DIRECTIONS: According to the interview on robotics and anxiety research, which Lab student is described as great at finding and listening to people to help understand how or why a robot might be being used?

SOURCE EXTRACT:

I really like heading out ‘into the field’ with our team to see how robots are currently being used in different settings, and working out how we can improve the design, functions and roll-out of robots in those environments. It’s a really exciting field, because there’s so many questions we don’t have answers to yet, not just practical issues about where and when to deploy robots, but deeper questions about what people understand and believe about them, and how this can be shaped by different features of the interaction. There’s so much to do!
How do you incorporate the insights and experiences of people into your work in a way that’s ethical? How do you get them interested in what you’re doing?
The best way to figure out what’s going on in a particular situation is to approach it from a lot of different angles, and I try do this in all of my work. So for example, with my work with young people and anxiety, we have projects analysing the data from big randomised controlled trials of interventions that could improve their wellbeing, but then also smaller projects where we ask young people directly their personal experience of the things they think affect their anxiety. Incorporating people’s perspectives in different ways not only gives you new ideas and helps stop you going down dead ends in a research sense, but also makes sure the people you’re working with are heard, giving them space to say in their own words what matters to them, which is critical.
Similarly with our robotics work, we’ve got these highly structured lab-based studies where we try to control everything except the variable we’re interested in, but then out in real-world situations it’s about listening to people and trying to understand their perspectives on the situation or problem. One of our Lab students, Sharni Konrad, is great at this – finding and listening to people to help understand how or why a robot might be being used (or not used!). Without incorporating everyone’s voices, there just isn’t going to be a good outcome, whether you define a ’good outcome’ from a scientific, efficiency, accessibility or ethical standpoint.

RECORD EXCERPTS:

Trigonal PbScAlSnO6 from first principles

PbScAlSnO6 was built from PbAl2SnO6 (R3; itself made from BiFeO3 by substitution) by replacing 50% of the Al by Sc in an ordered pattern.

How was it computed?
The geometry is from r2SCAN (VASP, 520 eV cutoff) under symmetry constraints. Single-point runs followed with the hybrid HSE06 (VASP). Values from PBEsol (GPAW) follow a separate relaxation.

Computing times, on virtual CPUs of a shared Intel Xeon server
Method | k-points | One run
r2SCAN (VASP) | 6×6×6 | not given
r2SCAN (GPAW) | 6×6×6 | 7.4 min on 8 CPUs
PBEsol (GPAW) | 6×6×6 | 3.8 min on 4 CPUs
mBJ (VASP) | 6×6×6 | not given
HSE06 (VASP) | 4×4×4 | not given
One run is the wall time to compute the 10-atom cell from scratch, at fixed geometry with those k-points, plus any analysis of its bands, orbitals and charges, which differs between methods.

Spin-orbit coupling is left out of the properties listed below, though the crystal holds Pb.

Where are the atoms?
data_PbScAlSnO6
_symmetry_space_group_name_H-M 'R3'
_symmetry_Int_Tables_number 146
_cell_length_a 5.359
_cell_length_b 5.359
_cell_length_c 14.538
_cell_angle_alpha 90
_cell_angle_beta 90
_cell_angle_gamma 120
loop_
_atom_site_label
_atom_site_fract_x
_atom_site_fract_y
_atom_site_fract_z
O1 0.3285 0.2206 0.1135
O2 0.037 0.3545 0.2937
Sc1 0 0 0.2219
Al1 0 0 0.7134
Sn1 0 0 0.0154
Pb1 0 0 0.4816

What does the calculation predict?
Band gap (eV): r2SCAN gives 2.81, HSE06 gives 3.60, PBEsol gives 2.24
Formation energy (eV/atom): r2SCAN gives −2.515, PBEsol gives −2.328
Volume per atom (Å³): r2SCAN gives 12.05, PBEsol gives 11.94
Harmonic-mean electron mass (m_e): r2SCAN gives 1.129, PBEsol gives 1.105

In r2SCAN the gap is indirect; the valence edge is mainly O p and Pb s; the conduction edge is mainly O p and Sn s.

What is known of its stability?
At 0 K, the machine-learned potential SevenNet-0 finds no imaginary vibration in a supercell of 80 atoms. Its r2SCAN energy of mixing from PbAl2SnO6 and PbSc2SnO6 in the R3 structure is −12 meV/atom.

Monoclinic Ca2HfZrP4 from first principles

Ca2HfZrP4 was built from Ca2HfZrSb4 (P2/m) by replacing Sb by P.

The geometry is from r2SCAN (our DFT code, 500 eV cutoff) under symmetry constraints. Values from PBEsol (our DFT code), the machine-learned potential PET-MAD-S 1.6 and MS-PBEl (VASP) follow a separate relaxation.

Computing times, on virtual CPUs of a shared AMD EPYC server
Method | k-points | One run
r2SCAN (our DFT code) | 6×9×5 | 70 s on 1 CPU
r2SCAN (VASP) | 6×9×5 | not given
PBEsol (our DFT code) | 6×9×5 | 44 s on 1 CPU
LAK (VASP) | 6×9×5 | not given
MS-PBEl (VASP) | 6×9×5 | not given
HSE06 (our DFT code) | 5×7×4 | 69 s on 2 CPUs
PET-MAD-S 1.6 | n/a | under 1 s on 1 CPU
One run is the wall time to compute the 8-atom cell from scratch, at fixed geometry with those k-points, plus any analysis of its bands, orbitals and charges, which differs between methods.

The formation energy's elemental references include orthorhombic P. MS-PBEl is a meta-GGA “made simple”, meant for molecules on metals. The density of states is a broadened average over interpolated bands, and can be 20% or more from the value at the Fermi level itself.

The crystal is monoclinic (P2/m). Its primitive cell in POSCAR format:
Ca2HfZrP4
1.0
6.6627 0 -0.0004
0 3.8446 0
-2.2188 0 6.5956
Ca Zr P Hf
2 1 4 1
Direct
0 0 0
0.5 0.5 0
0.5 0 0.5
0.2388 0 0.7225
0.7612 0 0.2775
0.2567 0.5 0.2764
0.7433 0.5 0.7236
0 0.5 0.5

At 0 K, r2SCAN finds no imaginary vibration at the zone centre.

Formation energy (eV/atom): r2SCAN gives −1.471, PBEsol gives −1.311, PET-MAD-S 1.6 gives −1.474, MS-PBEl gives −1.287
Volume per atom (Å³): r2SCAN gives 21.12, PBEsol gives 20.30, PET-MAD-S 1.6 gives 21.12, MS-PBEl gives 21.46
Bulk modulus (GPa): PBEsol gives 88, PET-MAD-S 1.6 gives 84
Density of states within 0.4 eV of E_F (states/eV per atom): r2SCAN gives 0.12, PBEsol gives 0.17, MS-PBEl gives 0.13
Shear modulus (GPa): PBEsol gives 57, PET-MAD-S 1.6 gives 59
Debye temperature from elasticity (K): PBEsol gives 416, PET-MAD-S 1.6 gives 423

It has no band gap in r2SCAN, and the states at the Fermi level are mainly P p and Zr d. It has none in HSE06 either.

Crystal record: Ga3In2AlN6 (P4mm)

This crystal was derived from Sc3In2AlN6 (P4mm; itself made from ScN by substitution) by replacing Sc by Ga.

Method
VASP relaxed the cell in PBE, with PBE PAW potentials (N, Al, Ga_d, In_d), a 520 eV cutoff, Gaussian smearing of 0.1 eV. A copy was also relaxed with the machine-learned potential PET-OMat-S.

Computing times, on virtual CPUs of a shared server
Method | k-points | One run
PBE (VASP) | 9×9×2 | 3.4 min on 1 CPU
SCAN (VASP) | 9×9×2 | 27 min on 1 CPU
PET-OMat-S | n/a | under 1 s on 1 CPU
One run is the wall time to compute the 12-atom cell from scratch, at fixed geometry with those k-points, plus any analysis of its bands, orbitals and charges, which differs between methods.

The cell's proportions changed by 23% as it relaxed. A machine-learned potential finds that this structure, once disturbed, distorts and gains at least 333 meV per atom.

Structure
Tetragonal, P4mm (No. 99), with a = 2.982 Å, c = 15.488 Å
N 1a (0, 0, 0.8111), 1b (1/2, 1/2, 0.6510), 1a (0, 0, 0.4630), 1b (1/2, 1/2, 0.3140), 1a (0, 0, 0.1579), 1b (1/2, 1/2, 0.9985)
Al 1a (0, 0, 0.3401)
Ga 1a (0, 0, 0.0306), 1a (0, 0, 0.6839), 1b (1/2, 1/2, 0.1874)
In 1b (1/2, 1/2, 0.8547), 1b (1/2, 1/2, 0.5076)

Al has 5 N at 1.90 to 2.15 Å; In has 5 N at 2.21 to 2.23 Å; Ga has 5 N at 1.96 to 2.17 Å.

Properties
Formation energy (eV/atom): PBE gives −0.016, PET-OMat-S gives −0.080
Volume per atom (Å³): PBE gives 11.48, PET-OMat-S gives 11.48
Bulk modulus (GPa): PET-OMat-S gives 161

It has no band gap in PBE.

Stability
At 0 K, PET-OMat-S finds it unstable, with imaginary vibration in a supercell of 48 atoms (down to 294i cm⁻¹).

RESPONSE TO THIS EXERCISE: Sharni Konrad